As ever it feels like little or no time has elapsed between the end of one season and the beginning of another. The World Cup serves to heighten those feelings, but here we are on the eve of new season, that blissful period where our hopes, dreams and aspirations are as yet undashed.
The glorious “Transfer Window” (unless of course you are Southampton) enables teams to offload a dodgy left back or temperamental winger (should that be whinger) and land a top quality striker ‘Who is going to give us 30 goals a season’.
The problem is that it all comes down to money. “Show me the money” as Cuba Gooding Jnr memorably demands of Tom Cruise in the movie Jerry Maguire. How complicated can it be? The transfer window is a simple auction with the highest bidder winning the spoils. This is a refrain I hear all too often in the commercial world; it’s a commodity product/service and price is the only issue. But is it true?
There’s no doubt that the money side is critical but is it the only thing? Even in such a binary environment football has been amazingly inventive (not something often said) in generating trading variables and identifying differential value, whether that is by using the time variable creatively, sell-on clauses, buy-out clauses, appearance bonuses, performance bonuses, image rights - and so the list goes on. Some variables are more bizarre than others. Here are a few of my favourites
So the next time you feel blinkered by price take a leaf out of football managers, chairman & agents book; get creative and remember that the more variables a negotiator has the happier they are.

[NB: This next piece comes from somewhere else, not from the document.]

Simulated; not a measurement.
{"formula": "BaAg2In3", "space_group": "Cmcm", "property": "electric field gradients and quadrupole couplings", "method": {"name": "r²SCAN", "program": "dft", "known_error": "In our tests on 74 crystals, 83 quadrupole couplings of various elements lay typically 10% from the measured ones, and within 25% four times in five, though small ones can be far off."}, "notes": ["The gradients are for atoms at rest. Vzz is the tensor's principal value of largest size. A coupling is the size of eQVzz/h, for the isotope's tabulated quadrupole moment Q (Stone, IAEA, INDC(NDS)-0833, 2021). A site's number counts its element's sites in the structure's order.", "Spin–orbit coupling is left out, which can move the gradients at and beside In. In our tests it moved some heavy elements' by next to nothing, and Bi's in Bi₂Se₃ by over half."], "caution": "Some of these results are doubtful; see the notes after them.", "structure": {"cell": {"a": 11.668, "b": 9.395, "c": 5.732}, "sites": [["Ba", "4c", 0, 0.1709, 0.25], ["Ag", "8e", 0.2829, 0, 0], ["In", "4c", 0, 0.5659, 0.25], ["In", "8g", 0.1884, 0.7734, 0.25]], "relaxed_in": "r²SCAN", "starting_structure": "a calculated one from the Alexandria database"}, "values": {"sites": {"Ba": {"Vzz_1e21_V_per_m2": 5.33, "asymmetry": 0.92, "isotope": "137Ba", "quadrupole_coupling_size_MHz": 30.4, "highest_NQR_line_MHz": 17.2}, "Ag": {"Vzz_1e21_V_per_m2": 3.4, "asymmetry": 0.65}, "In1": {"Vzz_1e21_V_per_m2": -1.91, "asymmetry": 0.73, "Vzz_axis": "along a", "isotope": "115In", "quadrupole_coupling_size_MHz": 35.6, "highest_NQR_line_MHz": 5.66}, "In2": {"Vzz_1e21_V_per_m2": -8.49, "asymmetry": 0.79, "Vzz_axis": "at 31° to its shortest bond (to Ag)", "isotope": "115In", "quadrupole_coupling_size_MHz": 158, "highest_NQR_line_MHz": 25.0}}}, "ground_state": {"method": "r²SCAN", "program": "dft", "energy_above_hull_meV_per_atom": 40, "magnetic_order": "none"}, "notes_on_the_results": {"notes": ["By Löwdin's projections, In1's p orbital along the axis of Vzz holds 0.82 electrons, and the two across it 0.75 each on average; In2's p orbital along the axis of Vzz holds 0.90 electrons, and the two across it 0.73 each on average. These counts move charge from anions to cations, so they compare only between sites with like neighbours, and to about 0.03 electron. In our tests an imbalance of under 0.2 electron followed the gradient poorly.", "At Ba and Ag, a coarser mesh of k-points may change the gradient by up to a quarter, or by 0.04 × 10²¹ V/m² where it is small.", "Where the asymmetry is near 1, Vzz's sign and axis say little."]}, "run_times": {"this_property": ["r²SCAN single point with electric field gradients, 2 runs (12 atoms): 10 s (288 k-points) and 31 s (588 k-points) on 16 vCPUs (Intel Xeon).", "r²SCAN single point (12 atoms, 288 k-points): 12 s on 16 vCPUs (AMD EPYC).", "Together these used 14 vCPU-minutes."]}}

On a similar subject I was fascinated to read some of the details of Manchester United’s new shirt sponsorship deal with Adidas. Again a pretty uncomplicated deal on the face of it – Adidas paid a huge sum of money for their name to appear on the player’s shirts. However it seems that roomfuls of lawyers have spent months without sleep thrashing out the deal. Why is this? Because when the numbers get so big it is even more critical to get value for money and in particular de-risk the deal. If Manchester United doesn’t qualify for the Champion’s League for two successive seasons they will see their annual payments drop from £75m to £52.5m. However, this clause won’t apply until the beginning of the 2015-16 season, which is a nice use of the time variable. Manchester United has rather cutely balanced this clause with one that gets them a bonus of £4m if they win the Champions League, FA Cup or Premier League. This technique is known as Over and Under and has enabled both parties to balance out risk of under performance against the reward of over performance. Mind you I’m not sure it was necessary for Adidas to mitigate against United being relegated during the term of the contract.
Or have I just spent too long in Manchester.